*** Document text ***

So Fr. Mark attends a protest to support free and fair elections (fundamental to the rule of law in a republic) and gets suspended. Months earlier, an Archbishop had attended a protest sponsored by a violent, anti-Christian Marxist organization in support of justice and the rule of law. The Archbishop got glowing press and speaking gigs at national events. Archbishop Elpidophoros better hope that this “guilty by association” standard never gets evenly applied or he might end up back in Turkey.

Father Mark Hodges appears to be a test case for this new type of “guilt.” The Faithful could very well be witnessing the birth of an “Orthodox cancel culture.” Fr. Mark is a typical, standard-issue American Christian conservative. The kind of person that prior to 2020 would have been considered completely normal. Until very recently, the fact that Father Mark has eight children would have gotten way more attention from the general public than his politics. If Fr. Mark can be “cancelled” on the basis of “guilty by association,” then any of us can.

There is no place for “guilty by association” within the Orthodox Church. We, the Faithful of the Orthodox Church, need to speak out firmly in support of fairness and mercy for Father Mark Hodges.

Please email / contact:

Archbishop Paul
Diocese of the Midwest
5037 W 83rd St
Burbank, IL 60459
Phone: +1 (312) 202-0420
chancery@domoca.org

Please remember to pray for Fr. Mark, and for all our parish priests. In the current “snitch” culture, a thankless and difficult job has become even more so. Each day our comment boards and emails contain stories of priests being disciplined on the basis of snitching by people they should have been able to trust. What priests post on social media, how they vote, their political philosophies, their mask habits, their sermons, the social events they attend – everything they do or say comes under scrutiny like never before.

*** End of Document text ***

Work item: Check these statements against the text about Father Mark Hodges: (a) Father Mark has six children; (b) the Archbishop went to a protest months before Fr. Mark did; (c) readers are asked to pray for Fr. Mark alone. For each one, answer yes if it agrees with the text or no if it does not, and quote the exact words that decide it.

*** Input data ***

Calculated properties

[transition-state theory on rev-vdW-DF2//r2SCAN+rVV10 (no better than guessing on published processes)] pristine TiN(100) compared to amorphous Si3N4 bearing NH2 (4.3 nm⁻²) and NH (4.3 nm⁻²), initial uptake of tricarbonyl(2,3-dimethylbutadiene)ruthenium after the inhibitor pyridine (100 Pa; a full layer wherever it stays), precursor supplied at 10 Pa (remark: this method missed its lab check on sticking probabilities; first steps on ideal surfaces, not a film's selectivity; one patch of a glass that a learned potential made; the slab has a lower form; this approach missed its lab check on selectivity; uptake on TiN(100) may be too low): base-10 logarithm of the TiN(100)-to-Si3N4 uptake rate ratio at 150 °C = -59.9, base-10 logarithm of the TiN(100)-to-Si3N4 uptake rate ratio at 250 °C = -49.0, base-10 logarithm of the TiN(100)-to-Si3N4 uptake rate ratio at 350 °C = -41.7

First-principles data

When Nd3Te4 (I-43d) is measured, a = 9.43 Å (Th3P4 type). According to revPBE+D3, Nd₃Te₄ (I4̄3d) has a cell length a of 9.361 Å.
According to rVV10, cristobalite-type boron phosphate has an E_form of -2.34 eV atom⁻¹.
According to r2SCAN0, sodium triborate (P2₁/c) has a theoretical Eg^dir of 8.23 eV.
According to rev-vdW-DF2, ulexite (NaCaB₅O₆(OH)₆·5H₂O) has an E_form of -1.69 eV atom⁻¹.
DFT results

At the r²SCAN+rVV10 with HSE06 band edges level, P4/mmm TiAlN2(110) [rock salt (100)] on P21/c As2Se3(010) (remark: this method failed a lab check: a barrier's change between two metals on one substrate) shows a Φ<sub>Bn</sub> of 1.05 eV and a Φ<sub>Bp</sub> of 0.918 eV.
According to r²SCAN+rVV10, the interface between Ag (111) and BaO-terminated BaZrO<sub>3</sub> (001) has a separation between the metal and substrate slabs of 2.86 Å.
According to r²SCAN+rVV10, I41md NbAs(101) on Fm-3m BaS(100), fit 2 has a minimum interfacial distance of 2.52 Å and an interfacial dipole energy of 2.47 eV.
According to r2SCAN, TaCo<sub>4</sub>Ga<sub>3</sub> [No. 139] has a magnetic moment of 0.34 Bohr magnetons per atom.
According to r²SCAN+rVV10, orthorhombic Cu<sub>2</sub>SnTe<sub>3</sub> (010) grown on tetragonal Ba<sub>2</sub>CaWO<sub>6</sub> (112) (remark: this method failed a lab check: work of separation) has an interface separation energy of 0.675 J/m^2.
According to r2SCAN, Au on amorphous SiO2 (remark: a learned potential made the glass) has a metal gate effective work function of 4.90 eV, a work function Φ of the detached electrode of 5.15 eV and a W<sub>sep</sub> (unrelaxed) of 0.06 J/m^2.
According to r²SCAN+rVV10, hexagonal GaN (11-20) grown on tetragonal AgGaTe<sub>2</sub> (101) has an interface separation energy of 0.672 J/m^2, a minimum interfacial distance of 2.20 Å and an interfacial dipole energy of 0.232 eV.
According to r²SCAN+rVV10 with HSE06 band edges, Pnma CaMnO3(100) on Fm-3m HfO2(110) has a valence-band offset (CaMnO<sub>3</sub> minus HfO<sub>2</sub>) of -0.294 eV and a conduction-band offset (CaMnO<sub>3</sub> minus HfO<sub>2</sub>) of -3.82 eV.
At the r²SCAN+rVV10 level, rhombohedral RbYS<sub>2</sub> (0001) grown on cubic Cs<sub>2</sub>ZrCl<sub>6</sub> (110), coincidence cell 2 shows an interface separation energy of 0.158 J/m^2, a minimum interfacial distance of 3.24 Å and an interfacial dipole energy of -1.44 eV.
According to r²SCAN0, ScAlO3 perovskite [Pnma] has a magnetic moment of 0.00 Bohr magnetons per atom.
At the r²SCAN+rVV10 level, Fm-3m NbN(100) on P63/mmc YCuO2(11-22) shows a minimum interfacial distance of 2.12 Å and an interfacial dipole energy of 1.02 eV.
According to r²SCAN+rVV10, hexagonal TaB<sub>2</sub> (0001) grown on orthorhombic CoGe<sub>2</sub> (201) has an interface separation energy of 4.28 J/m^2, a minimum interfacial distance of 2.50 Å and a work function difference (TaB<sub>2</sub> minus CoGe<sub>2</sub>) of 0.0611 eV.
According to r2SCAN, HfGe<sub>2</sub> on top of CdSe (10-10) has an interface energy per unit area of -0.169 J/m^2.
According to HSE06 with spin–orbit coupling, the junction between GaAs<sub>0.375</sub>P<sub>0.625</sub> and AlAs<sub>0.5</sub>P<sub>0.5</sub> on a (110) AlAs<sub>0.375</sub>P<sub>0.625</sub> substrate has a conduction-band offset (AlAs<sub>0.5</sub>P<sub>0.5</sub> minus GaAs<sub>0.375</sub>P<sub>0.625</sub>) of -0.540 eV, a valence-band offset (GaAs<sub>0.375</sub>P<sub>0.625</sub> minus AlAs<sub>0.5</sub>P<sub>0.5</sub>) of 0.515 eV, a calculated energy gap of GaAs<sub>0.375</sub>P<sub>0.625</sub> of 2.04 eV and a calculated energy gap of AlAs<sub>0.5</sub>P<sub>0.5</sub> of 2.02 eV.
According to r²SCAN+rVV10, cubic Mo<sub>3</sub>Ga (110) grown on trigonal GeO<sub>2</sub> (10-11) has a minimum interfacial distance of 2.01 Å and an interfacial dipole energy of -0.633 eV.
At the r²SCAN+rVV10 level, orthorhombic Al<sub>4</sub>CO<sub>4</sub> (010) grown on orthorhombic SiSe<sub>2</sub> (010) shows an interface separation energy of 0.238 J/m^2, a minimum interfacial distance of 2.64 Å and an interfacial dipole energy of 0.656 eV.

*** End of Input data ***
*** Input data ***

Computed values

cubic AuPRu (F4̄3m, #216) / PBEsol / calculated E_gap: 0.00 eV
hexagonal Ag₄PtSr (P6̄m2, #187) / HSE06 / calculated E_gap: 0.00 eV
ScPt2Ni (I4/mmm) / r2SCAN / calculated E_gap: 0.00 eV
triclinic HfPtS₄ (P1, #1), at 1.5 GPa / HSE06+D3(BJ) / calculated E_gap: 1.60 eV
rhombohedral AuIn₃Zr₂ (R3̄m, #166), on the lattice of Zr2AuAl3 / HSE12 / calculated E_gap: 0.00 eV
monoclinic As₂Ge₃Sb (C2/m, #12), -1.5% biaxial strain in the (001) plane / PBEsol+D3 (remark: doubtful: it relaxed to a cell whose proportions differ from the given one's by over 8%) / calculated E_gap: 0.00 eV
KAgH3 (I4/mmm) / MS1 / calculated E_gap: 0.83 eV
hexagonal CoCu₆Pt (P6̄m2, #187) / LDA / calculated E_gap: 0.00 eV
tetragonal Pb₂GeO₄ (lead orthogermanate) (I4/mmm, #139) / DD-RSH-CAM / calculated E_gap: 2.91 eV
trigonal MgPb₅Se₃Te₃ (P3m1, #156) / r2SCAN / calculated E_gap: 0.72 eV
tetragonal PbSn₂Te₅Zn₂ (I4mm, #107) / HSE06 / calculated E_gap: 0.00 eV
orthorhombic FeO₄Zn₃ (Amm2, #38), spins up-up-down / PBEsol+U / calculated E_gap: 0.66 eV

*** End of Input data ***

Answer box:
(a) No: "Father Mark has eight children"
(b) Yes: "Months earlier, an Archbishop had attended a protest"
(c) No: "Please remember to pray for Fr. Mark, and for all our parish priests."